Whichever lines of the material contain "biaxial", copy each of them.

(Extracted information)

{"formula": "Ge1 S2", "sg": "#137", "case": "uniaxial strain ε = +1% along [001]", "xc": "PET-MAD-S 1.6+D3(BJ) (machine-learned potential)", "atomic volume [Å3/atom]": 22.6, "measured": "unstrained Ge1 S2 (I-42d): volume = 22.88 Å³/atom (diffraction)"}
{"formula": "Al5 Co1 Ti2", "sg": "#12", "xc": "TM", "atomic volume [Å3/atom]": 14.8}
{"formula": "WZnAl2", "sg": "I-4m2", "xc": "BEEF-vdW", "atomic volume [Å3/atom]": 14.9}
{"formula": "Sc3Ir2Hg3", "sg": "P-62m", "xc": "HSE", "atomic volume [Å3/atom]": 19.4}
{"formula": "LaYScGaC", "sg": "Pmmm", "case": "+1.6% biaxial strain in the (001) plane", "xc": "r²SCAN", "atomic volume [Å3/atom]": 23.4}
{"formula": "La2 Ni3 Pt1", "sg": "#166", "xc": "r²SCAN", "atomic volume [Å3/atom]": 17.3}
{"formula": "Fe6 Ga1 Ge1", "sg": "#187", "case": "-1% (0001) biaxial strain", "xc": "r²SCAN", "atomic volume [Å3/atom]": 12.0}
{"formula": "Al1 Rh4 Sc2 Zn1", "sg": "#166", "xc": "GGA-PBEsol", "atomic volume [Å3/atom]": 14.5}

(End Extracted information)

◆ Final answer:
{"formula": "LaYScGaC", "sg": "Pmmm", "case": "+1.6% biaxial strain in the (001) plane", "xc": "r²SCAN", "atomic volume [Å3/atom]": 23.4}
{"formula": "Fe6 Ga1 Ge1", "sg": "#187", "case": "-1% (0001) biaxial strain", "xc": "r²SCAN", "atomic volume [Å3/atom]": 12.0}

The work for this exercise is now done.